Erik Gensler: Hi, it’s Erik and I’m embarking on a multi city speaking tour from February to May to share our latest research on ticket buyer media habits. We surveyed over 18,000 arts buyers to learn about how they consume media. I’d love to see you at one of our free workshops. I’m coming to Boston, Philadelphia, Milwaukee, Columbus, Cincinnati, Fort Lauderdale, San Francisco, Phoenix, Seattle, Los Angeles, Toronto, Memphis, and Austin. Plus, we may announce more cities soon. Head to and check out our “Webinars and Events” section to see if we’re coming to a city near you!
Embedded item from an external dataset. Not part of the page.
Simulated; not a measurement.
{"formula": "TiFeNiSn", "space_group": "F-43m", "property": "altermagnetism and spin splitting", "method": {"name": "r²SCAN", "program": "dft", "known_error": "Its classing of a given order agreed with a second analysis for all 137 antiferromagnets in our tests, so it is as sure as the calculated order and structure."}, "notes": ["The values leave out spin–orbit coupling.", "The remaining notes are on the crystal's structure and ground state.", "r²SCAN puts the magnetic metals Cr, Fe and Co too low in energy beside many of their compounds, so one that has been made can seem unstable, most of all where that element is among its competing phases.", "r²SCAN can give a metal moments that are too large, or that the real one lacks, and can choose the wrong order."], "caution": "The crystal's structure or ground state is in some doubt; see the notes after the results.", "values": {"is_altermagnet": false, "largest_spin_moment_within_a_sphere_μB": 2.07}, "structure": {"cell": {"a": 6.104}, "sites": [["Ti", "4a", 0, 0, 0], ["Fe", "4c", 0.25, 0.25, 0.25], ["Ni", "4d", 0.75, 0.75, 0.75], ["Sn", "4b", 0.5, 0.5, 0.5]], "relaxed_in": "r²SCAN", "starting_structure": "a calculated one from the Open Quantum Materials Database"}, "ground_state": {"method": "r²SCAN", "program": "dft", "energy_above_hull_meV_per_atom": 150, "magnetic_order": "antiferromagnetic"}, "notes_on_the_results": {"notes": ["In the calculated order, spins are opposed in 2/3 of the Fe–Fe pairs at 4.32 Å and in none at 6.10 Å. The real crystal's pattern can be another.", "It isn't an altermagnet, since a translation takes one spin's atoms to the other's, which makes the two spins' bands the same at every k-point. None of the orders that were searched is one.", "The remaining notes are on the crystal's structure and ground state.", "In its magnetic order, a distortion strains the crystal by up to 0.3%, which is averaged out in the structure that is given."]}}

We are releasing the results and findings from the Ticket Buyer Study at the end of February, so make sure you are on Capacity Interactive’s email list to be among the first to know.

When I started this podcast, I envisioned it as a curriculum for arts leaders for the best arts administration masters program that I could curate. Three years later, we have produced over 70 episodes with lessons and insights on a variety of topics from leadership, marketing, fundraising, ED&I, and more. I wanted to take some time in this episode to highlight some of the episodes you may have missed so you can prioritize which episodes make the most sense for you to listen to.

First off, I often say, “We do not have a lot of arts industry specific research,” so when I come across something I find informative, I want to share it! We have released a number of episodes with guests sharing research projects specifically for the cultural field:

In the episode, “The Legendary Audience Churn Study,” I talk with Jack McAuliffe, who oversaw a number of large audience research studies when he worked for the League of American Orchestras. These studies centered around audience attendance and participation of classical music concerts. The studies found that most arts organizations don’t have audience acquisition problems, but rather, they have audience retention problems. This is super important, foundation research for anyone working in the field of arts administration.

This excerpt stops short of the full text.